A teacher’s own efficacy and beliefs are critical factors in determining
student achievement (Armor et al., 1976; Ashton & Webb, 1986; Gibson & Dembo,
1984). It has been found that various measures of the construct are related to student
achievement (Anderson et al., 1988; Armor et al., 1976; Ashton, 1985; Berman et al.,
1977; Gibson & Dembo, 1984; Ross, 1992), motivation (Midgley et al., 1989), and
students’ own sense of efficacy (Anderson et al., 1988). Several behaviors that
affect student learning such as a teachers’ willingness to try new instructional
techniques, their affect toward students, and their persistence in trying to solve
learning problems appear to be related to a teachers’ sense of efficacy (Allinder,
1994; Ashton et al., 1982; Gibson & Dembo, 1984; Guskey, 1984; Ross, 1992).
Teachers’ sense of efficacy has also been related to their practices such as their use
of more effective hands-on science and mathematics techniques (Enochs et al., 1995;
Enochs et al., 2000). Research shows that efficacy appears to form fairly early in the
career and is relatively difficult to change thereafter (Tschannen-Moran et al., 1998).

• **ASSIGNMENT**:
According to the excerpt on teacher efficacy, when in the career does efficacy appear to form?

• **DATASET CONTENT**:
Relaxed structures: P63/mmc Mg(0001) on Pm-3m FeCo(110)

8 cells of Mg(0001) on 6 of FeCo(110), with [1-100] along [001]; the film is strained by +3.9% and −4.5% in the plane and +0.0% along its normal. The learned potential PET-MAD placed the film on the substrate, for up to three pairs of terminations. DFT then relaxed up to 6 Å on each side of the interface, with the rest of the substrate held and the rest of the film rigid, and the same atoms of each slab alone.

The interface (Co36Fe36Mg40), relaxed in r2SCAN+rVV10:
112
Lattice="5.6559 0 0 0 11.9979 0 0 0 35.84" pbc="T T F"
Co 1.414 0 6.583
Co 4.242 0 6.583
Fe 0 2 6.583
Fe 2.828 2 6.583
Co 1.414 3.999 6.583
Co 4.242 3.999 6.583
Fe 0 5.999 6.583
Fe 2.828 5.999 6.583
Co 1.414 7.999 6.583
Co 4.242 7.999 6.583
Fe 0 9.998 6.583
Fe 2.828 9.998 6.583
Fe 0 0 8.583
Fe 2.828 0 8.583
Co 1.414 2 8.583
Co 4.242 2 8.583
Fe 0 3.999 8.583
Fe 2.828 3.999 8.583
Co 1.414 5.999 8.583
Co 4.242 5.999 8.583
Fe 0 7.999 8.583
Fe 2.828 7.999 8.583
Co 1.414 9.998 8.583
Co 4.242 9.998 8.583
Co 1.414 0 10.582
Co 4.242 0 10.582
Fe 0 2 10.582
Fe 2.828 2 10.582
Co 1.414 3.999 10.582
Co 4.242 3.999 10.582
Fe 0 5.999 10.582
Fe 2.828 5.999 10.582
Co 1.414 7.999 10.582
Co 4.242 7.999 10.582
Fe 0 9.998 10.582
Fe 2.828 9.998 10.582
Fe 5.654 -0.001 12.584
Co 1.414 1.998 12.579
Co 4.242 1.999 12.57
Fe 0 3.999 12.583
Fe 2.829 3.999 12.583
Co 1.414 5.998 12.572
Co 4.242 5.999 12.579
Fe 0.003 7.998 12.585
Fe 2.825 7.998 12.585
Co 1.414 9.998 12.577
Co 4.242 9.997 12.578
Fe 2.83 11.997 12.585
Co 4.242 0.002 14.589
Fe 2.844 1.998 14.582
Fe 5.64 2 14.577
Co 1.415 4.004 14.578
Co 4.243 3.994 14.579
Fe 0.015 5.999 14.583
Fe 2.815 5.998 14.579
Co 1.414 7.996 14.59
Co 4.243 8.001 14.576
Fe 0 9.997 14.587
Fe 2.826 9.999 14.586
Co 1.415 11.996 14.575
Co 1.406 2.025 16.415
Co 4.236 5.967 16.422
Co 4.25 1.977 16.544
Co 1.422 6.027 16.543
Co 1.411 9.946 16.493
Co 4.236 10.053 16.486
Fe 0.055 -0.001 16.616
Fe 2.778 0.011 16.631
Fe 0.008 4.008 16.619
Fe 2.825 3.991 16.621
Fe 2.886 8.001 16.619
Fe 5.603 7.992 16.632
Mg 4.277 0.277 18.93
Mg 1.474 1.772 18.904
Mg 4.28 3.287 18.931
Mg 1.451 4.774 18.935
Mg 4.293 6.291 18.908
Mg 1.446 7.781 18.931
Mg 4.313 9.267 18.923
Mg 1.484 10.79 18.923
Mg 2.521 0.286 21.492
Mg 5.352 1.785 21.49
Mg 2.518 3.28 21.489
Mg 5.344 4.785 21.489
Mg 2.522 6.281 21.492
Mg 5.348 7.78 21.494
Mg 2.526 9.284 21.489
Mg 5.354 10.78 21.489
Mg 4.302 0.283 24.063
Mg 1.474 1.783 24.063
Mg 4.302 3.283 24.063
Mg 1.474 4.782 24.063
Mg 4.302 6.282 24.063
Mg 1.474 7.782 24.063
Mg 4.302 9.282 24.063
Mg 1.474 10.781 24.063
Mg 2.521 0.279 26.655
Mg 5.349 1.778 26.655
Mg 2.521 3.278 26.655
Mg 5.349 4.778 26.655
Mg 2.521 6.278 26.655
Mg 5.349 7.777 26.655
Mg 2.521 9.277 26.655
Mg 5.349 10.777 26.655
Mg 4.302 0.284 29.269
Mg 1.474 1.784 29.269
Mg 4.302 3.284 29.269
Mg 1.474 4.783 29.269
Mg 4.302 6.283 29.269
Mg 1.474 7.783 29.269
Mg 4.302 9.283 29.269
Mg 1.474 10.782 29.269

The strained slab of P63/mmc Mg(0001) alone (Mg40), relaxed in r2SCAN+rVV10:
40
Lattice="5.6559 0 0 0 11.9979 0 0 0 24" pbc="T T F"
Mg 4.308 0.291 6.795
Mg 1.482 1.791 6.794
Mg 4.312 3.291 6.795
Mg 1.481 4.79 6.797
Mg 4.307 6.292 6.799
Mg 1.477 7.789 6.801
Mg 4.306 9.288 6.805
Mg 1.479 10.79 6.795
Mg 2.536 0.283 9.41
Mg 5.367 1.784 9.41
Mg 2.539 3.281 9.41
Mg 5.365 4.783 9.411
Mg 2.537 6.283 9.412
Mg 5.365 7.781 9.415
Mg 2.536 9.281 9.413
Mg 5.364 10.781 9.409
Mg 4.312 0.285 11.999
Mg 1.484 1.785 11.999
Mg 4.312 3.285 11.999
Mg 1.484 4.784 11.999
Mg 4.312 6.284 11.999
Mg 1.484 7.784 11.999
Mg 4.312 9.284 11.999
Mg 1.484 10.783 11.999
Mg 2.53 0.281 14.592
Mg 5.358 1.78 14.592
Mg 2.53 3.28 14.592
Mg 5.358 4.78 14.592
Mg 2.53 6.279 14.592
Mg 5.358 7.779 14.592
Mg 2.53 9.279 14.592
Mg 5.358 10.779 14.592
Mg 4.311 0.286 17.206
Mg 1.483 1.786 17.206
Mg 4.311 3.285 17.206
Mg 1.483 4.785 17.206
Mg 4.311 6.285 17.206
Mg 1.483 7.785 17.206
Mg 4.311 9.284 17.206
Mg 1.483 10.784 17.206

• **EXPECTED ANSWER**:
Fairly early in the career.